A tungsten-based electrode is a crucial material for generating gas tungsten arc (GTA) heat sources, but erosion always take place to damage the tip state and further deteriorates electrode performance. The dopant evolution within tungsten is key to determining arc properties and electrode's lifespan. In this study, an integrated evaporation-diffusion simulation model is developed to investigate doped thorium (Th) atom transformation behavior in Th-doped tungsten electrode.
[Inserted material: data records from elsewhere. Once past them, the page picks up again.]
Output of a DFT surrogate for known or invented materials (not first-principles results):

Calculations on the TiN(001)/Hf-terminated HfB2(0001) interface with ML-r²SCAN+rVV10 (remark: this method failed a lab check) yield a work of separation (WoS) of 2.90 J/m2.

With ML-r²SCAN+rVV10, we obtain for the In(101)/CaSnO3(001) interface (remark: this method failed a lab check) a work of separation (WoS) of 1.00 J/m2.

With ML-r²SCAN+rVV10, we obtain for the Au(001)/Al-terminated Nb2AlC(0001) interface (remark: this method failed a lab check) a work of separation (WoS) of 3.51 J/m2.

Calculations on the Li(110)/tungsten carbide-type TaN(10−10) interface with ML-r²SCAN+rVV10 (remark: this method failed a lab check) yield a work of separation (WoS) of 2.13 J/m2.

Calculations on Rh(001) on RuB2(110) (ruthenium diboride structure) with ML-r²SCAN+rVV10 (remark: this method failed a lab check) yield a work of separation (WoS) of 4.96 J/m2.

With ML-r²SCAN+rVV10, we obtain for the CuZn(110)/Hf-terminated HfB2(0001) interface (remark: this method failed a lab check) a work of separation (WoS) of 4.03 J/m2.

Calculations on the RuAl(110)/TiSi-terminated Ti5Si3(0001) interface with ML-r²SCAN+rVV10 (remark: this method failed a lab check) yield a work of separation (WoS) of 3.99 J/m2.

With ML-r²SCAN+rVV10, we obtain for the Ru(0001)/MgO(110) interface (remark: this method failed a lab check) a work of separation (WoS) of 2.16 J/m2.

With ML-r²SCAN+rVV10, we obtain for the Cu(001)/anatase-type TiO2(001) interface (remark: this method failed a lab check) a work of separation (WoS) of 1.20 J/m2.

Calculations on Al(001) on CaTiO3(100) (orthorhombic perovskite structure) with ML-r²SCAN+rVV10 (remark: this method failed a lab check) yield a work of separation (WoS) of 1.26 J/m2.

With ML-r²SCAN+rVV10, we obtain for the Sn(100)/HfC(001) interface (remark: this method failed a lab check) a work of separation (WoS) of 1.41 J/m2.

Calculations on the Nb(110)/tungsten carbide-type TaN(10−10) interface with ML-r²SCAN+rVV10 (remark: this method failed a lab check) yield a work of separation (WoS) of 3.82 J/m2.

With ML-r²SCAN+rVV10, we obtain for the Ba(110)/CoSi(110) interface (remark: this method failed a lab check) a work of separation (WoS) of 2.04 J/m2.

Calculations on the Ir(111)/VB(101) interface with ML-r²SCAN+rVV10 (remark: this method failed a lab check) yield a work of separation (WoS) of 5.01 J/m2.

Calculations on Pt(001) on YAlO3(001) (orthorhombic perovskite structure) with ML-r²SCAN+rVV10 (remark: this method failed a lab check) yield a work of separation (WoS) of 1.66 J/m2.

Calculations on Pd(111) on W2B(101) (CuAl2 structure) with ML-r²SCAN+rVV10 (remark: this method failed a lab check) yield a work of separation (WoS) of 4.90 J/m2.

Nitrogen substituting for oxygen in zinc silicate-II was studied in ML-r2SCAN with HSE06 band edges (remark: further charges may be stable), where its acceptor ionization energy (0/-1) equals 3.12 eV.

Results show that after arcing, the tungsten electrode tip surface is divided into three zones: Th-depleted zone, Th-enriched zone, and unaltered zone. At 200A arcing for 300s, Th evaporation primarily occurs within 0.5 mm of electrode tip where evaporation flux quickly drops from 1.5 × 10−4 mol/(m2·s) to 0 and slower Th diffusion compared to evaporation leads to Th-depleted zone's formation. With increased arcing current from 200A to 500A, evaporation flux rises from 1.50 × 10−4 mol/(m2·s) to 0.24 mol/(m2·s), expanding the Th-depleted zone length from 0.19 mm to 0.61 mm. At 200A, Th-depleted zone grows slowly with an electrode consumption rate of 2 × 10−4 mm/s; at 500A, Th-depleted zone grows quickly with a consumption rate of 3.7 × 10−4 mm/s. This study provides critical insights into the thermodynamic behavior of Th-doped tungsten electrode in arc heat source, offering guidance for optimizing electrode performance.